The documentary “14 Peaks: Nothing Is Impossible” chronicles the attempt of a Nepali climber, Nimsdai Purja, to summit all 14 of the world’s 8,000-meter mountains in seven months. According to Salon, “The climbs themselves make up too little of the film, which is disappointing for armchair enthusiasts. The breathtaking visuals are compensation, though, and it is thrilling to see the mountaineers use a ladder to cross a crevasse, or to watch the team scale up a snowy face.” TV-MA. Available on Netflix. 101 minutes.

The documentary “Adrienne” looks at the life, career and tragic death of actress and filmmaker Adrienne Shelly, who was murdered in 2006, before the release of the acclaimed film “Waitress,’ which she wrote, directed and co-starred in. IndieWire calls the film, directed by Shelley’s husband Andy Ostroy, a “heartbreaking love letter” to the artist “that will hopefully inspire fans, new and old, to revisit her work.” TV-MA. Available on HBO Max. Contains strong language. 98 minutes.

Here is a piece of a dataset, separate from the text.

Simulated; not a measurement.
{"material": "amorphous B₁O₀.₆N₀.₆ on 4H-SiC", "family": "amorphous insulators on GaN and silicon carbide", "design": {"channel": "4H-SiC", "host": "B", "guest": null, "share": 0.4, "nitrogen": 0.5}, "what": "one periodic stack of amorphous B₁O₀.₆N₀.₆ and 4H-SiC(0001), with two interfaces", "formula": "B62C120H24N42O42Si120", "method": "Quenched from the melt with the learned potential PET-MAD, and partly relaxed in r²SCAN with the channel's inner planes held. The barriers use this stack's line-up, HSE06 edges for the channel, and dielectric-dependent PBE0 edges for the vibrating glass. The channel is two mirrored halves, whose backs are capped with hydrogen and face each other across a gap.", "check_against_measurements": {"summary": "Barriers for holes were compared with 18 photoemission values from three groups, mostly of simple oxides on GaN. A change of insulator within one group's values was 0.63 eV off, against 1.03 eV for predicting no change, but among the metal oxides alone it was hardly better than predicting no change. Barriers for electrons failed the same check (1.6 eV off, no better than no change), and oxynitrides, the interface's own dipole and the other properties are unchecked.", "properties": {"barrier for holes": {"bar": "missed, with an error in a change of 0.63 eV, where 0.5 was allowed and predicting no change gives 1.03", "least_change_taken_as_resolved": "0.65 eV"}}, "failed": {"barrier for electrons": "an error in a change of 1.63 eV, against a bar of 0.50 and 1.60 for predicting no change"}}, "known_limit": "Against 12 measured cases on GaN and SiC, ten of this method's conduction edges were within about 0.8 eV, as often high as low. MgO's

Available on Tello, a streaming platform dedicated to telling stories featuring and about lesbian and queer women, “Christmas at the Ranch” is a holiday rom-com starring Lindsay Wagner (“The Bionic Woman”) and Amanda Righetti. Unrated. Available on 94 minutes.

In the western “Last Shoot Out,” a woman (Skylar Witte) seeks protection from her new husband (Michael Welch), who has gunned down her father, by holing up with a gunman (Brock Harris). Bruce Dern and Cam Gidandet co-star. R. Available on Apple TV and other on demand platforms. Contains violence and bloody images. 86 minutes.

Keira Knightley and Matthew Goode star in “Silent Night,” a horror film about a Christmas dinner party in the English countryside that takes places against a backdrop of an apocalyptic threat. The Guardian calls it an “arrestingly strange” comedy drama. Unrated. Available on AMC Plus; also opening at Cinépolis Luxury Cinemas Gaithersburg. 90 minutes.

In the holiday rom-com “Single All the Way,” a young man (Michael Urie) asks his best friend (Philemon Chambers) to pretend to be his boyfriend over the holidays to quell his family’s matchmaking instincts. TV-PG. Available on Netflix. 101 minutes.

A feature-length spinoff of the TV series “Zoey’s Extraordinary Playlist,” “Zoey’s Extraordinary Christmas” stars Jane Levy as the title character, who is celebrating her first Christmas after the death of her father. Paste magazine calls the film a “gift for the fans.” TV-14. Available on the Roku channel. 99 minutes.